Phnom Penh Municipal Court yesterday tried three foreign nationals and a Cambodian woman accused of trafficking nearly two kilograms of crystal meth in Phnom Penh last year.
Presiding Judge Pich Vicheathor identified them as Stephen Chinedu, 38, a Nigerian tourist, Emima Lanky, 33, a South African tourist, Marilou Auxilo, 46, a Filipina teacher at a private English school in Phnom Penh, and Top Mashitos, 36, who is jobless.
He said that they were arrested on February 23 last year by the Interior Ministry’s anti-drug trafficking police and were charged with drug trafficking.
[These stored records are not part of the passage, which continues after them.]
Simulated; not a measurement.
{"formula": "Na2PuSbSe4", "space_group": "P2/m", "property": "refractive index and optical absorption", "method": {"name": "r²SCAN+rVV10 by independent particles, moved to HSE06's gap, without excitons, local fields, phonons or spin–orbit coupling", "program": "dft", "known_error": "We have no test on magnets, and in our tests on 54 other crystals with direct gaps over 1.2 eV, it missed the refractive index measured below the gap by 3% on average."}, "notes": ["In a magnet one shift for all transitions is crude, and those within an ion's own shell, which colour many such crystals, are missing. With Pu, spin–orbit coupling could lower the edge by anything from almost nothing to about 1.2 eV, and no value from this spectrum is corrected for that. If p, d or f levels of Pu and Sb form a band edge, spin–orbit coupling mixes them, which can brighten a weak or forbidden transition, though not one that parity forbids, and can shrink the spread between polarisations. r²SCAN+rVV10 misplaces the f levels of Pu, so the transitions from or to them are unreliable.", "Spin–orbit coupling, which is left out, splits a partly filled f shell, and may change the gap and this spectrum markedly.", "The onsets share the error of HSE06's gap. We have no test on such magnets, and in our tests on four magnetic dioxides of actinides HSE06 missed the measured gap by 0.3 eV on average.", "Coordinates of k are in the reciprocal axes of the conventional cell.", "The remaining notes are on the crystal's structure and ground state.", "A partly filled 5f shell has several states in r²SCAN, and a calculation can end in one that is up to 0.1 eV per atom above the lowest, with another gap and another ranking of the magnetic orders.", "r²SCAN puts the filled 5f levels of plutonium too high and the empty ones too low, so the real gap may be much wider than r²SCAN's.", "r²SCAN+rVV10 can choose the wrong magnetic order, or give one to a crystal that really has none."], "caution": "Some of these results are doubtful; see the notes after them.", "structure": {"cell": {"a": 7.262, "b": 4.163, "c": 7.273, "beta": 109.34}, "sites": [["Na", "1a", 0, 0, 0], ["Na", "1e", 0.5, 0.5, 0], ["Pu", "1f", 0, 0.5, 0.5], ["Sb", "1g", 0.5, 0, 0.5], ["Se", "2m", 0.2492, 0, 0.7352], ["Se", "2n", 0.2583, 0.5, 0.2625]], "relaxed_in": "r²SCAN+rVV10", "starting_structure": "a calculated one from the Alexandria database"}, "values": {"refractive_index_at_long_wavelengths": 2.8, "electronic_permittivity": 7.83, "refractive_index_at_589_nm": 3.12, "refractive_index_at_589_nm_by_polarisation": {"nearly perpendicular to the ab plane": 2.86, "along b": 3.32, "at 7° from a": 3.24}, "birefringence_at_long_wavelengths": 0.319, "birefringence_at_589_nm": 0.458, "abbe_number": null, "onset_of_direct_absorption_at_1_per_μm_eV": 1.92, "onset_above_band_gap_eV": 0.58, "onset_of_direct_absorption_at_10_per_μm_eV": 2.96, "direct_absorption_at_589_nm_per_μm": 8.1, "efficiency_of_an_ideal_solar_cell_0.5_μm_thick_by_direct_absorption_percent": 16.8}, "ground_state": {"method": "r²SCAN+rVV10", "program": "dft", "energy_above_hull_meV_per_atom": 14, "magnetic_order": "ferromagnetic", "kind_of_order_is_decided_in_this_method": false}, "notes_on_the_results": {"notes": ["Every transition is moved up by 0.81 eV, which makes the least direct gap 1.69 eV, as in HSE06. The band gap in HSE06 is 1.34 eV, and without a phonon or the flip of a spin nothing is absorbed between the two.", "The transition across r²SCAN+rVV10's least direct gap, at a point near k = (0.2, 0.5, −0.05), is forbidden or nearly so: its Kane energy 2|p|²/m is under 0.01 eV. The first transition at that point whose mean Kane energy is 1 eV or more lies 2.09 eV higher.", "Some polarisation reaches 1 per μm at 1.88 eV, and at 1.98 eV all of them do, a spread of 0.10 eV. The first polarisation lies at 3° from a and the last nearly perpendicular to the ab plane, 83° apart.", "Up to 9 eV, the mean ε₂, smoothed by 0.1 eV, has peaks of 1.7 at 2.1 eV, 13 at 3.9 eV, 13 at 4.5 eV and 5.8 at 8.5 eV.", "Light of 589 nm lies above the direct gap, so the index there is the real part of a complex one, which we haven't tested and which can change fast with the wavelength. The mean index rises by 0.0845 from 656 to 486 nm, for an Abbe number of 25.0, which doesn't count, since the crystal absorbs at or near those wavelengths.", "Sunlight (AM1.5G) offers 35.0 mA/cm² above the band gap of 1.34 eV, of which a film 500 nm thick on a mirror, with no reflection at its front, absorbs 17.8 by direct transitions. With only the radiative loss of a perfect absorber with that gap, a film's efficiency would be 16.8%.", "The remaining notes are on the crystal's structure and ground state.", "The ground state's moments on plutonium are the spins alone, without the orbital moments that spin–orbit coupling brings. The real moments on plutonium, and their order, may be quite different, or they may vanish.", "The magnetic order is undecided, since the lowest states are too close to rank with confidence.", "The gap depends on the order: in r²SCAN+rVV10 and on the same k-points, another state, with opposed spins and no net moment, has a gap that is 0.09 eV wider."]}, "run_times": {"this_property": ["HSE06 single point with band energies, 2 runs (8 atoms, 45 k-points, bands at 12 k-points, spin-polarised): 5.2 to 5.5 min each on 16 vCPUs (Intel Xeon).", "PBEsol+U single point, 2 runs (8 atoms, 12 k-points, spin-polarised): 9 to 13 s each on 4 vCPUs (Intel Xeon).", "PBEsol+U search for the lowest filling of the orbitals (8 atoms, 12 k-points, spin-polarised, light settings): 37 s on 4 vCPUs (Intel Xeon).", "r²SCAN+rVV10 single point with independent-particle optics, 2 runs (8 atoms, 224 k-points, spin-polarised): 2.0 min (1 k-point for the optics, 25 empty bands) and 5.0 min (50 empty bands, k·p interpolation between the k-points) on 16 vCPUs (Intel Xeon).", "Together these used 4.8 vCPU-hours."]}}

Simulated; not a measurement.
{"formula": "Ca2Pd2P", "space_group": "Immm", "property": "relaxed structure and formation energy", "method": {"name": "r²SCAN", "program": "dft", "known_error": "On compounds other than oxides and halides in our tests, it missed measured formation enthalpies by 0.06 eV per atom and volumes by 1.6% on average. Its competing phases and elements may have used any of our builds. Put on one zero, their energies agreed within 0.13 meV per atom in nine of ten, but about one magnetic run in fifty ended in another state."}, "notes": ["A learned potential took the relaxation's first steps, and DFT finished it. No distortion of lower symmetry was looked for, except any that an order of spins or orbitals brings, so the crystal may be unstable against one.", "The hull is built from a list of measured and predicted phases of these elements, in the same method. Most of those were relaxed by a learned potential and then loosely by DFT, which in a few left the potential's cell as it was.", "In our tests the cohesive energies of 22 transition metals missed by 0.4 eV per atom on average, and a compound carries its elements' errors in proportion.", "The states at the Fermi level are averaged over about 0.1 eV.", "The formation energy is relative to fcc Ca, fcc Pd (ferromagnetic in r²SCAN, unlike the real metal; the moments lower that metal by about 10 meV per Pd atom) and black P (measured enthalpies usually start from red P or else from white P, which lies higher).", "Our list of phases has no other structure of this formula, so none was compared."], "values": {"formation_energy_eV_per_atom": -0.894, "energy_above_hull_meV_per_atom": 101, "cohesive_energy_eV_per_atom": 4.04, "band_gap_eV": 0.0, "states_at_fermi_level_per_eV_per_atom": 0.2, "unenhanced_sommerfeld_coefficient_mJ_per_K2_per_mol_of_atoms": 0.47, "density_g_per_cm3": 5.38, "volume_Å3_per_atom": 20.01, "magnetic_order": "none", "dimensions_of_bonding": 3, "is_polar": false, "nearest_neighbours_Å": {"Pd–P": 2.53, "Ca–Pd": 2.96}, "neighbours": {"Ca": "6 Pd (2 at 2.96 and 4 at 3.03 Å), 4 P (2 at 3.20 and 2 at 3.38 Å) and 5 Ca (1 at 3.32 and 4 at 3.60 Å)", "Pd": "2 P at 2.53 Å, 2 Pd at 2.71 and 2.75 Å and 6 Ca (2 at 2.96 and 4 at 3.03 Å)", "P": "4 Pd at 2.53 Å and 8 Ca (4 at 3.20 and 4 at 3.38 Å) [PPd₄Ca₈ icosahedron]"}, "lowest_mixture_of_other_formulas": [{"formula": "CaPd2", "space_group": "Fd-3m", "share_of_atoms": 0.45, "formation_energy_eV_per_atom": -0.716, "structure_is_from": "the Materials Project"}, {"formula": "CaPdP", "space_group": "Pmc2_1", "share_of_atoms": 0.3, "formation_energy_eV_per_atom": -1.133, "structure_is_by_analogy": true}, {"formula": "Ca3P2", "space_group": "C2/m", "share_of_atoms": 0.25, "formation_energy_eV_per_atom": -1.334, "structure_is_from": "OQMD"}], "energy_above_that_mixture_meV_per_atom": 101}, "structure": {"cell": {"a": 4.268, "b": 5.467, "c": 8.576}, "sites": [["Ca", "4i", 0, 0, 0.3063], ["Pd", "4g", 0, 0.2483, 0], ["P", "2b", 0, 0.5, 0.5]], "relaxed_in": "r²SCAN", "before_relaxation": {"source": "a calculated one from the Alexandria database", "space_group": "Immm", "cell": {"a": 4.283, "b": 5.502, "c": 8.666}, "sites": [["Ca", "4i", 0, 0, 0.307], ["Pd", "4g", 0, 0.2484, 0], ["P", "2b", 0, 0.5, 0.5]]}}, "notes_on_the_results": {"notes": ["Through its 4 P, Ca shares edges with 6 Ca, and corners with 16 Ca (Ca–P–Ca 78 to 180°). That count leaves out Pd.", "No lower state came from starting with parallel spins."]}, "run_times": {"relaxation_and_ground_state": ["The learned potential PET-MAD, first guess at the structure, which DFT may not use (5 atoms): 15 s on 4 vCPUs (AMD EPYC).", "r²SCAN single point, 5 runs (5 atoms): from 7 s (320 k-points, light settings) to 12 s (864 k-points) on 4 vCPUs (Intel Xeon), summing to 47 s.", "r²SCAN relaxation (5 atoms, 432 k-points, 5 steps): 12 s on 4 vCPUs (Intel Xeon).", "r²SCAN single point with band energies (5 atoms, 480 k-points, bands at 348 k-points): 21 s on 4 vCPUs (Intel Xeon).", "Together these used 6.3 vCPU-minutes."]}}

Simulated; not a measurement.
{"formula": "Ti2NbP", "space_group": "Cmcm", "property": "relaxed structure and formation energy", "method": {"name": "r²SCAN", "program": "dft", "known_error": "On compounds other than oxides and halides in our tests, it missed measured formation enthalpies by 0.06 eV per atom and volumes by 1.6% on average. Its competing phases and elements may have used any of our builds. Put on one zero, their energies agreed within 0.13 meV per atom in nine of ten, but about one magnetic run in fifty ended in another state."}, "notes": ["A learned potential took the relaxation's first steps, and DFT finished it. No distortion of lower symmetry was looked for, except any that an order of spins or orbitals brings, so the crystal may be unstable against one.", "The hull is built from a list of measured and predicted phases of these elements, in the same method. Most of those were relaxed by a learned potential and then loosely by DFT, which in a few left the potential's cell as it was.", "In our tests the cohesive energies of 22 transition metals missed by 0.4 eV per atom on average, and a compound carries its elements' errors in proportion.", "The states at the Fermi level are averaged over about 0.1 eV.", "The formation energy is relative to ω-Ti (lower in r²SCAN than its usual form), bcc Nb and black P (measured enthalpies usually start from red P or else from white P, which lies higher).", "Our list of phases has no other structure of this formula, so none was compared."], "values": {"formation_energy_eV_per_atom": -0.887, "energy_above_hull_meV_per_atom": 0, "cohesive_energy_eV_per_atom": 5.68, "band_gap_eV": 0.0, "states_at_fermi_level_per_eV_per_atom": 0.62, "unenhanced_sommerfeld_coefficient_mJ_per_K2_per_mol_of_atoms": 1.45, "density_g_per_cm3": 5.86, "volume_Å3_per_atom": 15.56, "magnetic_order": "none", "dimensions_of_bonding": 3, "is_polar": false, "nearest_neighbours_Å": {"Ti–P": 2.49, "Nb–P": 2.64}, "neighbours": {"Ti": "3 P (2 at 2.49 and 1 at 2.56 Å), 6 Ti at 2.74 to 3.43 Å and 5 Nb (2 at 2.95, 2 at 2.97 and 1 at 3.30 Å)", "Nb": "3 P (2 at 2.64 and 1 at 2.73 Å), 10 Ti (4 at 2.95, 4 at 2.97 and 2 at 3.30 Å) and 2 Nb at 3.43 Å", "P": "6 Ti (4 at 2.49 and 2 at 2.56 Å) and 3 Nb (2 at 2.64 and 1 at 2.73 Å)"}, "lowest_mixture_of_other_formulas": [{"formula": "Ti9Nb3P4", "space_group": "P1", "share_of_atoms": 0.8, "formation_energy_eV_per_atom": -0.896, "structure_is_from": "our own calculations"}, {"formula": "TiNbP", "space_group": "Pnma", "share_of_atoms": 0.15, "formation_energy_eV_per_atom": -1.097, "structure_is_by_analogy": true}, {"formula": "Nb", "share_of_atoms": 0.05}], "energy_above_that_mixture_meV_per_atom": -5}, "structure": {"cell": {"a": 3.434, "b": 9.461, "c": 7.663}, "sites": [["Ti", "8f", 0, 0.1396, 0.0468], ["Nb", "4c", 0, 0.4471, 0.25], ["P", "4c", 0, 0.7352, 0.25]], "relaxed_in": "r²SCAN", "before_relaxation": {"source": "a guess, made by putting other elements into another crystal's structure, and relaxing or resizing it with learned potentials", "space_group": "Cmcm", "cell": {"a": 3.429, "b": 9.486, "c": 7.667}, "sites": [["Ti", "8f", 0, 0.1406, 0.0477], ["Nb", "4c", 0, 0.445, 0.25], ["P", "4c", 0, 0.7326, 0.25]]}}, "notes_on_the_results": {"notes": ["Through its 3 P, Ti shares edges with 3 Ti and 1 Nb, and corners with 9 Ti (Ti–P–Ti 87 to 137°) and 7 Nb. Through its 3 P, Nb shares edges with 2 Ti, and corners with 14 Ti and 6 Nb (Nb–P–Nb 81 to 139°).", "The relaxed crystal is itself among the listed phases, one built by analogy with a form of HfTi₂P.", "No lower state came from starting with parallel or opposed spins."]}, "run_times": {"relaxation_and_ground_state": ["The learned potential PET-MAD, first guess at the structure, which DFT may not use (8 atoms): 11 s on 4 vCPUs (Intel Xeon).", "r²SCAN single point, 10 runs (8 atoms): from 9 s (240 k-points, light settings) to 19 s (800 k-points) on 4 vCPUs (AMD EPYC), summing to 2.4 min.", "r²SCAN single point, 2 runs (16 atoms, spin-polarised, light settings): 11 s (120 k-points) and 13 s (144 k-points) on 16 vCPUs (AMD EPYC).", "r²SCAN relaxation (8 atoms, 288 k-points, 6 steps): 8 s on 16 vCPUs (AMD EPYC).", "r²SCAN single point with band energies (8 atoms, 432 k-points, bands at 318 k-points): 8 s on 16 vCPUs (AMD EPYC).", "Together these used 21 vCPU-minutes."]}}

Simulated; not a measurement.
{"formula": "Ti2RhIrAs2", "space_group": "Pm", "property": "point defect", "of": {"defect": "Te on As's site", "site": ["As", "1a", 0.3745, 0, 0.1239]}, "method": {"name": "HSE06 supercell at one k-point, with the atoms held where r²SCAN left them after a search in PBEsol, and corrected for its size", "program": "VASP 6.6.1, with our DFT code for the band gap and the permittivities, and pydefect 0.10.1 for the correction"}, "notes": ["Only the nearest neighbours are listed, so longer bonds may be left out.", "The remaining notes are on the crystal's structure and ground state.", "The gap in r²SCAN is typically 20 to 30% too narrow, by our tests."], "caution": "Some of these results are doubtful; see the notes after them.", "values": {"host_band_gap_eV": 1.73, "stable_charges": [1, 0], "further_charges_may_be_stable": true, "transition_levels": [{"charges": "+1/0", "above_valence_band_eV": 1.61, "below_conduction_band_eV": 0.11}]}, "structure": {"cell": {"a": 7.2, "b": 4.158, "c": 13.784, "beta": 100.03}, "sites": [["Ti", "1a", 0, 0, 0], ["Ti", "1a", 0.2481, 0, 0.7498], ["Ti", "1a", 0.4985, 0, 0.5006], ["Ti", "1a", 0.7496, 0, 0.2486], ["Ti", "1b", 0.0017, 0.5, 0.5008], ["Ti", "1b", 0.2491, 0.5, 0.2484], ["Ti", "1b", 0.4999, 0.5, 0.0008], ["Ti", "1b", 0.7517, 0.5, 0.751], ["Rh", "1a", 0.187, 0, 0.5628], ["Rh", "1a", 0.6875, 0, 0.0615], ["Rh", "1a", 0.9373, 0, 0.8132], ["Rh", "1b", 0.1865, 0.5, 0.0616], ["Ir", "1a", 0.4375, 0, 0.3124], ["Ir", "1b", 0.4377, 0.5, 0.813], ["Ir", "1b", 0.688, 0.5, 0.5627], ["Ir", "1b", 0.9373, 0.5, 0.3127], ["As", "1a", 0.1251, 0, 0.3755], ["As", "1a", 0.3745, 0, 0.1239], ["As", "1a", 0.6256, 0, 0.8752], ["As", "1a", 0.8759, 0, 0.6259], ["As", "1b", 0.1239, 0.5, 0.875], ["As", "1b", 0.374, 0.5, 0.625], ["As", "1b", 0.6247, 0.5, 0.375], ["As", "1b", 0.8744, 0.5, 0.1241]], "relaxed_in": "r²SCAN", "starting_structure": "a calculated one from the Open Quantum Materials Database"}, "ground_state": {"method": "r²SCAN", "program": "our DFT code", "energy_above_hull_meV_per_atom": 0, "magnetic_order": "none"}, "notes_on_the_results": {"notes": ["Charges from +1 to −1 were calculated, in a supercell of 96 atoms whose images lie 11.0 Å apart. There, at one mean-value k-point, away from Γ, VASP relaxed ten defect structures with PBEsol, and then, with r²SCAN, the best at each charge that the defect held. A relaxation stops, often at its first step in the second functional, once it is predicted to gain under 4 meV more in the first or 8 meV in the second, and that gain is counted. One that runs out of steps may have up to 50 meV left. The size correction (after Kumagai and Oba) uses a static permittivity of 24. Of three sites it is on the one that is lowest at a charge of +1, by 0.01 and 0.15 eV in PBEsol. Its other charges were started only there, and on another site its levels may differ. Of the eight sites that As has, only three were calculated.", "VASP then ran HSE06 on two of the defect's structures and on the perfect cell, with the atoms held. Those are the states that were stable in r²SCAN or might become so, and the hybrid hasn't tested any other charge. The valence-band top is the perfect cell's highest level, moved by r²SCAN's step from its k-point to the true top, and the gap of 1.7 eV is HSE06's by our DFT code. These values leave out spin–orbit coupling, which narrows the ground state's gap by 0.10 eV.", "As the Fermi level rises through the gap, the defect's charge goes from +1 to 0. (+1/0) lies 1.61 eV above the valence-band top and 0.11 eV below the conduction-band bottom. No negative state was found to be stable in the gap.", "Counting from the valence-band top, the study from r²SCAN's energies, in the same gap, has (+1/0) shallow, about 0.015 eV from the conduction-band bottom by a hydrogen-like model.", "At a charge of +1, it has 3 Rh at 2.60 Å, 1 Ir at 2.62 Å and 6 Ti at 2.99 Å, where As had 3 Rh at 2.55 Å, 1 Ir at 2.56 Å and 6 Ti at 2.93 Å. At a charge of 0, with one unpaired electron and 58% of the atoms' spin on one Ti, it has 3 Rh at 2.60 Å, 1 Ir at 2.62 Å and 6 Ti at 2.99 Å, where As had 3 Rh at 2.55 Å, 1 Ir at 2.56 Å and 6 Ti at 2.93 Å.", "At a charge of 0, HSE06 leaves a force of 1.1 eV/Å, net of any in the perfect cell, on an atom, so that state might gain up to some tenths of an eV by relaxing.", "At a charge of −1 the extra electrons spread widely from each of the search's usual starting structures that settled in PBEsol, whose conduction band lies too low. So three distorted starting structures were relaxed again at a k-point where that band lies 0.06 eV higher. None gave a settled structure with those electrons localised in the gap. A DX centre isn't ruled out."], "on_the_method": {"known_error": "Twenty donors' levels were 0.13 eV from measured ones on average, but the eight deeper than 0.1 eV were 0.3 off and the worst 1.2."}}, "run_times": {"this_property": ["Our DFT code, r²SCAN single point (24 atoms, 30 k-points): 29 s on 4 vCPUs (AMD EPYC).", "Our DFT code, HSE06 single point with band energies (24 atoms, 40 k-points, bands at 4 k-points): 4.5 min on 32 vCPUs (AMD EPYC).", "Our DFT code, r²SCAN single point with band energies (24 atoms, 48 k-points, bands at 4 k-points): 16 s on 16 vCPUs (AMD EPYC).", "Our DFT code, r²SCAN DFPT Γ-point phonons, permittivity and Born charges with their ground state (24 atoms, 70 k-points, further k-points of its own for the field's response): 5.5 min on 16 vCPUs (AMD EPYC).", "pydefect, finite-size charge corrections, 10 runs: 2 to 4 s each on 4 vCPUs, summing to 30 s.", "Its runs, timed or not, include those on the perfect crystal, and the semilocal search for the defect's structures."]}}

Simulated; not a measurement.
{"formula": "Ba4ZnGa3", "space_group": "Pmm2", "property": "relaxed structure and formation energy", "method": {"name": "r²SCAN", "program": "dft", "known_error": "On alloys and other crystals with few anions or none in our tests, it missed measured formation enthalpies by 0.05 eV per atom and volumes by 1.5% on average. Its competing phases and elements may have used any of our builds. Put on one zero, their energies agreed within 0.13 meV per atom in nine of ten, but about one magnetic run in fifty ended in another state."}, "notes": ["A learned potential took the relaxation's first steps, and DFT finished it. No distortion of lower symmetry was looked for, except any that an order of spins or orbitals brings, so the crystal may be unstable against one.", "The hull is built from a list of measured and predicted phases of these elements, in the same method. Most of those were relaxed by a learned potential and then loosely by DFT, which in a few left the potential's cell as it was.", "The states at the Fermi level are averaged over about 0.1 eV.", "A label such as Ba1 counts that element's sites, in the structure's order.", "The formation energy is relative to bcc Ba, hcp Zn and α-Ga.", "Our list of phases has no other structure of this formula, so none was compared."], "caution": "Some of these results are doubtful; see the notes after them.", "structure": {"cell": {"a": 4.606, "b": 5.376, "c": 11.168}, "sites": [["Ba", "1a", 0, 0, 0], ["Ba", "1b", 0, 0.5, 0.4975], ["Ba", "1c", 0.5, 0, 0.7029], ["Ba", "1d", 0.5, 0.5, 0.2025], ["Zn", "1a", 0, 0, 0.3116], ["Ga", "1b", 0, 0.5, 0.8007], ["Ga", "1c", 0.5, 0, 0.3927], ["Ga", "1d", 0.5, 0.5, 0.9002]], "relaxed_in": "r²SCAN", "before_relaxation": {"source": "a calculated one from the Alexandria database", "space_group": "Pmm2", "cell": {"a": 4.654, "b": 5.329, "c": 11.413}, "sites": [["Ba", "1a", 0, 0, 0], ["Ba", "1b", 0, 0.5, 0.4994], ["Ba", "1c", 0.5, 0, 0.7052], ["Ba", "1d", 0.5, 0.5, 0.2069], ["Zn", "1a", 0, 0, 0.3097], ["Ga", "1b", 0, 0.5, 0.8002], ["Ga", "1c", 0.5, 0, 0.3989], ["Ga", "1d", 0.5, 0.5, 0.9056]]}}, "values": {"formation_energy_eV_per_atom": -0.388, "energy_above_hull_meV_per_atom": 31, "cohesive_energy_eV_per_atom": 2.66, "band_gap_eV": 0.0, "states_at_fermi_level_per_eV_per_atom": 0.77, "unenhanced_sommerfeld_coefficient_mJ_per_K2_per_mol_of_atoms": 1.81, "density_g_per_cm3": 4.95, "volume_Å3_per_atom": 34.57, "magnetic_order": "ferromagnetic", "kind_of_order_is_decided_in_this_method": false, "net_moment_μB_per_formula_unit": 0.86, "dimensions_of_bonding": 3, "is_polar": true, "nearest_neighbours_Å": {"Zn–Ga": 2.47, "Ga–Ga": 2.56, "Ba–Ga": 3.38, "Ba–Zn": 3.4}, "neighbours": {"Ba1": "1 Zn at 3.48 Å, 6 Ga (2 at 3.49 and 4 at 3.71 Å) and 6 Ba (2 at 4.04 and 4 at 4.20 Å)", "Ba2": "5 Ga (1 at 3.39 and 4 at 3.73 Å), 2 Zn at 3.40 Å and 6 Ba (2 at 4.02 and 4 at 4.22 Å)", "Ba3": "7 Ga (1 at 3.46, 2 at 3.48 and 4 at 3.70 Å) and 6 Ba (2 at 4.04 and 4 at 4.22 Å)", "Ba4": "3 Ga (1 at 3.38 and 2 at 3.43 Å), 4 Zn at 3.74 Å and 6 Ba (2 at 4.02 and 4 at 4.20 Å)", "Zn": "2 Ga at 2.47 Å (137° apart) and 7 Ba (2 at 3.40, 1 at 3.48 and 4 at 3.74 Å)", "Ga1 and Ga3": "2 Ga at 2.56 Å (128° apart) and 7 Ba at 3.38 to 3.71 Å", "Ga2": "2 Zn at 2.47 Å (137° apart) and 7 Ba (2 at 3.43, 1 at 3.46 and 4 at 3.73 Å)"}, "lowest_mixture_of_other_formulas": [{"formula": "Ba8Ga7", "space_group": "P2_13", "share_of_atoms": 0.804, "formation_energy_eV_per_atom": -0.468, "structure_is_from": "the Materials Project"}, {"formula": "Ba2Zn3", "space_group": "Immm", "share_of_atoms": 0.166, "formation_energy_eV_per_atom": -0.215, "structure_is_from": "Alexandria"}, {"formula": "BaZn5", "space_group": "Cmcm", "share_of_atoms": 0.031, "formation_energy_eV_per_atom": -0.26, "structure_is_from": "the Materials Project"}], "energy_above_that_mixture_meV_per_atom": 31}, "notes_on_the_results": {"notes": ["The relaxed crystal is itself among the listed phases, one from Alexandria.", "The magnetic order is undecided, since the lowest states are too close to rank with confidence. DFT often gives a metal weak moments that the real one lacks, so this one's may not be real."]}, "run_times": {"relaxation_and_ground_state": ["The learned potential PET-MAD, first guess at the structure, which DFT may not use (8 atoms): 9 s on 4 vCPUs (Intel Xeon).", "r²SCAN single point, 10 runs (8 atoms): from 13 s (120 k-points, light settings) to 54 s (120 k-points, spin-polarised, light settings) on 4 vCPUs (AMD EPYC), summing to 5.7 min.", "r²SCAN single point (8 atoms, 336 k-points, spin-polarised): 27 s on 16 vCPUs (AMD EPYC).", "r²SCAN relaxation (8 atoms, 144 k-points, spin-polarised, 5 steps): 43 s on 16 vCPUs (AMD EPYC).", "r²SCAN single point with band energies (8 atoms, 336 k-points, bands at 158 k-points, spin-polarised): 43 s on 16 vCPUs (AMD EPYC).", "Together these used 53 vCPU-minutes."]}}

All five face life in prison if convicted.
Judge Vicheathor noted that after their arrests, police seized nearly two kilograms of crystal meth from them.
Deputy prosecutor Long Cheab said the accused were working for a drug ring and brought drugs from the Cambodia-Laos border in Stung Treng province for sale to users in Phnom Penh, and in Kampot, Kep and Preah Sihanouk provinces.
He said that Ms Auxilo was arrested at about 6pm on February 23 by anti-drug trafficking police at the Sovanna Supermarket in Chamkar Mon district after she sold a package of drugs to an undercover police officer.
Mr Cheab said that police seized a package of crystal meth weighing nearly one kilogram from her.
He said that based on Ms Auxilo’s confession, police arrested Mr Chinedu, Mr Lanky and Ms Mashitos at about 7.30pm on February 23 at her rental house in Russey Keo district.
“They were working for drug traffickers and transported drugs from the border in Stung Treng province to distribute to users in other cities and provinces in the country,” Mr Cheab said. “Police identified them after the undercover officer contacted them to buy drugs.”
He added that after their arrests, police seized two packages of crystal meth weighing more than one kilogram and the total amount of drugs seized from the four accused was 1,988. 95 grams.
During yesterday’s trial, Ms Auxilo and Ms Mashitos denied the allegations.
Ms Auxilo told the court that the drugs seized from her belonged to Ms Mashitos.
She said that Ms Mashitos hired her and promised to pay her $100 if she delivered a package to an unidentified man and she did not know that it contained drugs.
“I only knew there were drugs inside after I was arrested and police showed them to me,” Ms Auxilo told the court. “I was shocked when I saw them.”
Ms Mashitos denied Ms Auxilo’s claim and said that she had never met her before.
“I did not know her and I never met her,” she told the court. “I am not a drug trafficker and I did not hire her to deliver the drugs to the undercover officer.”
The trial resumes on a date yet to be decided.